The Managing Director of the Nigerian Railway Corporation (NRC) Dr Kayode Opeifa, issued the warning while fielding questions from some reporters in his office recently.
“Let me warn in the stiffest language all those involved in removing, stealing our properties, or trading along the train tracks across the country. The Nigerian Police have been mandated to go after these saboteurs who are bent on destroying the nation’s economy,” Opeifa said.
He also warned all smelting foundries colluding with these saboteurs by buying off the iron materials stolen from railways to desist as their acts is injurious to the economy and may lead to train derailments which poses grave danger to train passengers.
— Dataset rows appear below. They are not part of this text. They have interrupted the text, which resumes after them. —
Simulation summary

harmonic transition-state theory on optB88-vdW//rev-vdW-DF2 run on the reaction SiCl2CH2CHCH2* → SiClCH2CHCH2* + Cl* on Si-terminated MnP-type RhSi(011) (axes b < a < c) (remark: the same calculation in rev-vdW-DF2 missed its lab check on barriers; no saddle, as the path falls straight to the products) finished: log10(k_f/s⁻¹) at 200 °C = 12.6, log10(k_f/s⁻¹) at 300 °C = 12.7, log10(k_f/s⁻¹) at 400 °C = 12.7, log10 of the reverse rate coefficient in s⁻¹ per surface site at 300 °C, for unit coverages of the reacting species = 8.4
ωB97X-D3(BJ) run on gaseous Y(MeCp)2, name: bis(methylcyclopentadienyl)yttrium finished: zero-point energy correction = 6.111 eV
rev-vdW-DF2 run on the reaction SiHN(CH3)2* → SiN(CH3)2* + H* on Si-terminated TaSi2(10-12) finished: transition-state Si–H bond length for the bond being broken = 1.97 angstrom, absolute value of the transition-state imaginary frequency, frozen slab = 253 cm⁻¹, net adsorbate charge at the transition state from Bader analysis = -0.30 e, E_ZPE(TS) − E_ZPE(IS) = -0.09 eV
transition-state theory on r2SCAN+rVV10 run on Al adatom on Al(1 ML)/Ru(0001), pseudomorphic (remark: not checked against measurements; the added element's arrangement is assumed) finished: per-path rate constant for hopping in the lowest-barrier direction at 25 °C = 9.2e+08 s⁻¹, per-path rate constant for hopping in the lowest-barrier direction at 100 °C = 5.5e+09 s⁻¹, per-path rate constant for hopping in the lowest-barrier direction at 250 °C = 4.2e+10 s⁻¹, per-path rate constant for hopping in the lowest-barrier direction at 400 °C = 1.3e+11 s⁻¹
LC-ωPBE-D3(BJ)/SMD//B3LYP-D4 run on the aqueous cleavage of the Si-N bond of Si(NH2)2F-NHSiH3 (a cluster model of silicon nitride) by water (helped by acetic acid), 3 further explicit waters, etchant at 1 mol/L, associative path (remark: this method missed its lab check) finished: ΔG‡ of TS4 (Si–N bond scission) measured from the separated reactants at 25 °C = -11.0 kJ/mol, G(product complex) − G(separated reactants) at 25 °C = -83.8 kJ/mol
r2SCAN on r2SCAN+rVV10 geometries run on dehydrated amorphous SiO2 surface exposing strained silicon atoms and bearing 1.4 free OH groups per square nanometer, surface O atom (bonded to 2 Si, and to Al of the adsorbate; 1.9 Å below the adsorbate-free surface's top heavy atom) beside reacted AlMe3 (split into C2H6Al (on O) and CH3 (on Si)), θ = 0.69 nm⁻² (remark: one small patch, and a learned potential made the glass; the surface is metastable, as it has a lower form; other products may be lower) finished: Q_Bader of O (ground state) = -1.67 e, Bader atomic charge q(O) in the core-hole final state, hole charge counted = -0.97 e
HSE06 on r2SCAN+rVV10 geometries run on polar orthorhombic (Pca21) ZrO2 with Y on 6.25% of the cation sites, Ga on 6.25% of the cation sites and compensating vacancies on 3.12% of the O sites, stress-free, one quasi-random Zr28Y2Ga2O62 cell (remark: not checked against measurements) finished: calculated VBM–CBM gap (counting any defect levels) = 5.13 eV
one-shot HSE06 on r2SCAN+rVV10 orbitals and geometries run on a free-standing (100) film of 8 cation layers cut from tetragonal (P42/nmc) ZrO2, indexed on a 3.6 × 3.6 × 5.2 Å cell, with 2 H2O taken up on each face per 37 Å² cell (remark: not checked against measurements; sensitive to the arrangement of H; the k-mesh can miss a band edge) finished: bulk-referenced electron affinity (average of the two surfaces) = 0.56 eV
PBEsol on r2SCAN+rVV10 geometries run on substitutional F_O at the 180° domain boundary on (100) in tetragonal PbTiO3, biaxially clamped to SrTiO3 along a and b, defect charge state +1, located at (0.5, 0, 0.5) of the paraelectric parent cell, periodic wall area 65 Å² per defect, wall moved without bending (remark: not checked against measurements; uncorrected for its images' field, which can attract the wall) finished: migration barrier for the domain-wall step through the defect, easier direction = 0.426 eV, barrier to the wall stepping through the defect in the less favorable direction = 0.426 eV, highest overall energy barrier for domain-wall motion past the defect in the easier direction = 0.426 eV, highest overall energy barrier for domain-wall motion past the defect in the harder direction = 0.426 eV
transition-state theory on PBE0-D3(BJ) run on the gas-phase reaction AlMe2Cl + HF → AlMeFCl + CH4 (remark: not checked against measurements; the reactants first form a complex; the barrier from the reactants' complex may be much higher) finished: log10 of the effective first-order rate constant in s⁻¹ for 100 Pa of coreactant at 200 °C = 5.5, log10 of the effective first-order rate constant in s⁻¹ for 100 Pa of coreactant at 300 °C = 5.1, log10 of the effective first-order rate constant in s⁻¹ for 100 Pa of coreactant at 400 °C = 4.8
HSE06 on r2SCAN geometries run on a-InGaZnO (In:Ga:Zn = 3:2:1), Ga atom (bonded to 4 O; 2.91 Å from the defect) at an O vacancy holding one H (charge +1; as H on metal; the missing O was bonded to 2 In and 1 Zn; nearest metals In at 1.9 Å, Zn at 2.3 Å, In at 2.6 Å, Ga at 2.9 Å and Ga at 3.3 Å) (remark: such values missed their lab check; a learned potential made the glass; includes a lasting rearrangement of the glass) finished: ⁷¹Ga NMR quadrupolar coupling parameter C_Q = -18.6 MHz
RPBE//r2SCAN+rVV10 run on initially bare amorphous Al2O3, after replacing 2.7 O per nm² by 2 F each, removal of one surface atom as AlF3(g), 1.11 nm² cell (remark: not checked against measurements; a rebuilt layer, which a real surface needn't reach; an upper bound; one patch of a glass that a learned potential made; the slab may be too thin) finished: energy cost of removal at the easiest site found, with any ligands abstracted from the surface = 3.52 eV
r2SCAN run on crystalline silicon (Fd-3m) doped to 1.5×10²¹ cm⁻³ with substitutional tellurium (3.12 atomic percent), regularly spaced neutral dopants, constrained to the pristine r2SCAN cell, no SO coupling (remark: not checked against measurements; the mass is rough, as the band is strongly mixed) finished: Fermi velocity relative to that of the undoped band, corrected for supercell zone folding = 0.97
HSE06 on r2SCAN geometries run on a-InGaZnO (In:Ga:Zn = 3:1:1), Ga atom (bonded to 5 O; to 4 O without the defect; 3.87 Å from the defect) at interstitial H (charge -1; as a hydroxyl; nearest metals In at 2.5 Å, In at 2.6 Å, In at 2.7 Å, Zn at 2.8 Å and In at 2.8 Å) (remark: such values missed their lab check; a learned potential made the glass; metals trap two of the electrons, and in HSE06 such forms are almost never as stable as charge +1; includes a lasting rearrangement of the glass) finished: ⁷¹Ga NMR quadrupolar coupling parameter C_Q = -14.9 MHz
harmonic transition-state theory on rev-vdW-DF2 run on the reaction Mo((CH3)3CN)(NH3)* → Mo((CH3)3CNH)(NH2)* on Mo/N-terminated β-Mo2N(001) (remark: this method missed its lab check on barriers) finished: log10(k_f/s⁻¹) at 200 °C = 0.2, log10(k_f/s⁻¹) at 300 °C = 2.3, log10(k_f/s⁻¹) at 400 °C = 3.9
r2SCAN (VASP) run on hexagonal silicon carbide (SiC) (P63mc, No. 186), Si on C's site at the triple Shockley stacking fault (5,3) on (0001), 4H polytype, Zhdanov notation read towards the Si face, charge state 0 finished: nearest-neighbor Si–Si distance at the site closest to the fault plane = 2.146 angstrom, off-center displacement of Si at the site closest to the fault plane = 0.02 angstrom, nearest-neighbor Si–Si distance far from the fault = 2.146 angstrom, distance of the Si atom from its ideal site in the bulk-like region far from the fault = 0.02 angstrom, V_rel (far from the fault) = 15.7 Å^3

Addressing traders who have converted the train tracks to markets, Opeifa said the tracks should be cleared of all human activities to prevent avoidable accidents.
“Train tracks is not supposed to be converted to markets, please leave our tracks, to avoid arrests by security agents,” he said.
On the worrisome incidents of vandals, he recalled that men of the Nigerian Railway Police Command (NRPC), in Kafanchan in Kachia Local Government of Kaduna State, recently caught two vandals, while over 70 iron sleepers and other iron materials stolen from the railway tracks, found stored in two apartments were seized.
Opeifa, who bemoaned the incessant attacks on railway properties, said this week, another set of these saboteurs were caught in another part of the country, cutting the narrow gauge tracks and attempting to make away with it.
He said the Nigerian Railway Corporation would treat any smelting foundry caught collaborating with these vandals as economic saboteurs.
“We would not stop warning all those in the iron smelting business to stop patronising the vandals who specializes in removing our fixed stocks. Any rail track stolen and any iron sleepers removed is injurious to the average Nigerian because such has been responsible for train derailments which may put other innocent Nigerians’ lives in danger,” Opeifa added.
He said the corporation would continue to leverage the success of the reactivated freight movement to keep all its lines busy as efforts are on to reopen abandoned routes, especially on the Lagos to Kano “Western narrow” gauge lines for massive movements of cargoes across the country.
The NRC boss said the reactivation of old lines such as Nguru, in Yobe State, Kaura and Idogo, in Ogun State among others would further reduce incidences of food scarcity as it would reduce transportation cost of moving farm produce from the farming hubs to the markets thereby reducing food scarcity and bring down the rate of inflation.
According to him, other lines being worked upon are the abandoned Jos-Kuru line, adding that in a matter of months, the corporation would also achieve seamless cargo movement beyond Ibadan from Lagos, as movement to Ilorin, Mokwa, and Minna would soon begin.